The annual Pride Stride walk to raise money for local non-profit groups is Sunday, April 28. The Times and the Pride Stride committee have been featuring some local groups that benefit from the walk, to highlight the issues these groups face. Not every group can be profiled, so please take note of the letters that are on the Around the Cape page.
By CHRIS PARKER, Times staff
Dave Russell said he's constantly looking for a job, filling out applications and handing out resumes left and right.
"Smash," as most know him, is homeless.
The 27-year-old has been in Action, Inc.'s emergency homeless shelter on 370 Main St., for six months now. He sleeps in one of the shelter's 20 available beds after a shower and an occasional meal of beans and hot dogs.
Russell has used some of the job-seeking programs through the shelter for the past three months and is hoping the programs are maintained so he can find job and then a more permanent home.
Keeping the shelter up and running for clients like Russell can be difficult in the best of economic times.
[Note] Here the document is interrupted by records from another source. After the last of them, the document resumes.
DFT results

Task: estimate the PET-OMat-S (machine-learned potential) result for MgCdS2 [Pmmn].
Answer: volume per atom 19.4 Å³/atom

Task: estimate the r²SCAN result for a Ca-for-Zn substitution in ZnO (1-in-18 replacement).
Answer: lattice parameter a 3.268 angstrom, c 5.252 angstrom, average distance from the impurity site to the 4 nearest atoms 2.199 angstrom and relative change in volume per atom 2.169 %

Q: What does LDA give for a neutral Mg-on-La antisite (site 5 of 5) in MgLa14Bi [P4/mmm] (32-atom cell, from the pure elements) (remark: doubtful: it includes the strain energy of another functional's geometry)?
A: The ΔE_f is 0.29 eV.

Q: What does rSCAN give for an Al₃AsSb₂(101̄0) slab [P6₃mc] (film thickness 7.3 Å)?
A: The electron affinity (EA) is 3.92 eV.

Q: What does r2SCAN+SOC give for SrPt6Ga4 [P-6m2]?
A: The average DOS within approximately ±0.4 eV of the Fermi level is 0.351 states/eV per atom.

Task: estimate the MS1 result for a Nb-for-Mo substitution in Ti₃MoRuCo [P4mm] (1-in-4 replacement).
Answer: average DOS within approximately ±0.4 eV of the Fermi level 0.769 states/eV per atom

Task: estimate the MACE-MPA-0 (machine-learned potential) result for Ti₄Fe [I4/m] (remark: without LO-TO splitting).
Answer: highest-frequency Γ mode without LO–TO splitting 227 cm⁻¹

Task: estimate the LDA result for Sc₃In₂Se₆ [C2/m].
Answer: average DOS within approximately ±0.4 eV of the Fermi level 0.259 states/eV per atom

Task: estimate the r²SCAN result for a W-for-Hf substitution (site 1 of 4) in TiHf₄NbC₆ [P3m1] (1-in-16 replacement).
Answer: average DOS within approximately ±0.4 eV of the Fermi level 0.198 states/eV per atom

Q: What does SevenNet-0 (machine-learned potential) give for a Ti₂W(010) slab [P2₁/m] (film thickness 8.9 Å)?
A: The γ_surf is 2.32 J/m².

Q: What does GGA-PBEsol give for YGe [C2/c]?
A: The average DOS within approximately ±0.4 eV of the Fermi level is 0.604 states/eV per atom.

Q: What does LDA give for a Sb-for-Ge substitution (next to 1 S) in ordered Sn₀.₂₅Ge₀.₇₅S₀.₅Te₀.₅ [Pm] (1-in-12 replacement) (remark: doubtful: it includes the strain energy of another functional's geometry)?
A: The substitutional energy is 0.53 eV.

But with state and federal funds for human services being cut to bare bones, programs like the Action shelter rely even more on private donations and community fund raising through events like Pride Stride.
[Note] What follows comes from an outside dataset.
At the GGA-PBEsol level, MgZnSi<sub>2</sub>O<sub>6</sub> (space group #8) (+2% strain applied along the [010] axis) shows a cell parameter a of 12.60 Å, a lattice parameter b of 2.956 Å, a unit cell dimension c of 5.601 Å, a volumetric mass density of 3.915 g/cm³, an average nearest-neighbor distance ⟨d<sub>NN</sub>⟩ of 1.711 Å and a d<sub>min</sub>(Si–first shell) of 1.603 Å.
According to GGA-PBEsol, TiSiC<sub>2</sub> (space group #160) has a cell parameter a of 3.169 Å, a unit cell dimension c of 15.99 Å, a volumetric mass density of 3.583 g/cm³ and an average nearest-neighbor distance ⟨d<sub>NN</sub>⟩ of 1.927 Å.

Pride Stride is an annual five-mile walk along the Back Shore for non-profit groups and organizations. The groups walk together on the same day under the umbrella of Pride Stride to raise needed funds and awareness for their individual causes.
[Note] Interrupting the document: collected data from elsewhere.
DFT results

HSE06 run on 3C-SiC (space group F-43m), nickel incorporated on the silicon sublattice (NiSi) (remark: this method missed its lab check on levels) finished: PL FWHM (300 K, electron capture, initial charge 0) = 0.37 eV
HSE06 run on ferroelectric orthorhombic HfO2, interstitial tungsten (W_i) (remark: a lower state may be missing; a charge may not be stable; this method missed its lab check on levels) finished: PL FWHM (300 K, electron capture, initial charge +4) = 0.69 eV
DD-RSH-CAM run on wurtzite AlN (space group P63mc), platinum incorporated on the aluminum sublattice (PtAl) finished: full width at half maximum of the emission band at room temperature for hole capture at charge -1 = 0.54 eV
HSE06 run on α-Si3N4, calcium incorporated on the silicon sublattice (CaSi), Wyckoff 6c, CN = 4 (N), d_avg = 1.74 Å (remark: a charge may not be stable) finished: PL FWHM (300 K, electron capture, initial charge -1) = 0.73 eV
HSE06 run on α-quartz GeO2, gallium incorporated on the germanium sublattice (GaGe) (remark: not checked against measurements) finished: PL FWHM (300 K, electron capture, initial charge 0) = 0.75 eV
HSE06 run on zincblende InP (space group F-43m), titanium incorporated on the indium sublattice (TiIn) (remark: this method missed its lab check on levels) finished: PL FWHM (300 K, electron capture, initial charge +1) = 0.25 eV
HSE06 run on h-BN (space group P63/mmc), W on B's site finished: full width at half maximum of the emission band at room temperature for hole capture at charge 0 = 0.67 eV
DD-RSH-CAM run on tetragonal PbTiO3, interstitial magnesium (Mg_i) (remark: a lower state may be missing; this method missed its lab check on levels) finished: full width at half maximum of the emission band at room temperature for hole capture at charge +1 = 0.74 eV
DD-RSH-CAM run on HfZrO4 (space group Cmmm), erbium incorporated on the hafnium sublattice (ErHf) (remark: a lower state may be missing; this method missed its lab check on levels) finished: PL FWHM (300 K, electron capture, initial charge 0) = 0.76 eV
HSE06 run on CaF2 (space group Fm-3m), silicon incorporated on the calcium sublattice (SiCa) finished: full width at half maximum of the emission band at room temperature for hole capture at charge -1 = 0.91 eV
HSE06 run on anatase TiO2 (space group I41/amd), Pt on Ti's site (remark: a charge may not be stable) finished: PL FWHM (300 K, electron capture, initial charge +1) = 0.58 eV
DD-RSH-CAM run on rutile SnO2, iridium incorporated on the tin sublattice (IrSn) finished: full width at half maximum of the emission band at room temperature for hole capture at charge 0 = 0.59 eV
DD-RSH-CAM run on B4C (space group Cm), interstitial molybdenum (Mo_i) (remark: a lower state may be missing; this method missed its lab check on levels) finished: PL FWHM (300 K, electron capture, initial charge +1) = 0.28 eV
DD-RSH-CAM run on Si2CN4 (space group Aea2), S on N's site, on the 8b site with 1 C neighbours at a mean 1.21 Å (remark: this method missed its lab check on levels) finished: PL FWHM (300 K, electron capture, initial charge +1) = 1.04 eV
HSE06 run on MgO (space group Fm-3m), boron incorporated on the magnesium sublattice (BMg) (remark: this method missed its lab check on levels) finished: full width at half maximum of the emission band at room temperature for hole capture at charge 0 = 0.99 eV
DD-RSH-CAM run on YAG (Y3Al5O12) (space group Ia-3d), Na on Y's site finished: PL FWHM (300 K, electron capture, initial charge -1) = 0.82 eV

Each organization that joins the event must find walkers for that particular group. Each walker finds sponsors to pledge a certain amount of money for each mile walk.
The event, in its 15th year, will be held Sunday, April 28.
Action is a non-profit group that relies on local, private, corporate, state and federal support. It has been helping Cape Ann low and moderate-income families become self-sufficient since it was founded in 1965.
Action's shelter has received help from Pride Stride since the program started 15 years ago.
"Cape Ann people have been extremely generous to us, contributing money so we can run the shelter," said Peter Anastas, the director of the shelter.
The shelter has provided a bed, two meals, counseling and support services for 247 individuals during the past year. Forty-eight of those people have moved to permanent or transitional housing.
The shelter provides the only service for homeless men and women 18 years and older in Cape Ann with beds for 16 men and 4 women.
Action provides on-site counseling for personal and substance abuse problems, Alcoholics Anonymous meetings, health care services, employment counseling and job development, case management, housing search, and a wide range of referrals.
Money is needed for the shelter's food budget, furniture including file cabinets, desks and beds as well as money to sustain its various programs.
The shelter is funded by the Massachusetts Department of Transitional Assistance, which is facing budget cuts for next year.
Those cuts mean curtailing the services of two social workers who work in shelters on the North Shore, one as a mental health counselor, the other as a substance abuse counselor.
"It's a curtailment of all services," said Anastas, "and we'll be affected by this and that's a shame because the neediest people are those who are mentally ill."
He said that the shelter sees a lot of mentally ill people who need more advanced treatment than the shelter can provide.
Shelter Manager Jackie Martin said about 75 percent of the shelter's guests have Cape Ann roots.
In years past, Action has had both staff and guests walk to fund-raise through Pride Stride.
"The bottom line is we appreciate any help we can get and we always appreciate the help that we get from Pride Stride," said Anastas.
To make a donation on behalf of the shelter, people walking in the Pride Stride are asked to indicate their pledge money should go to the Action shelter.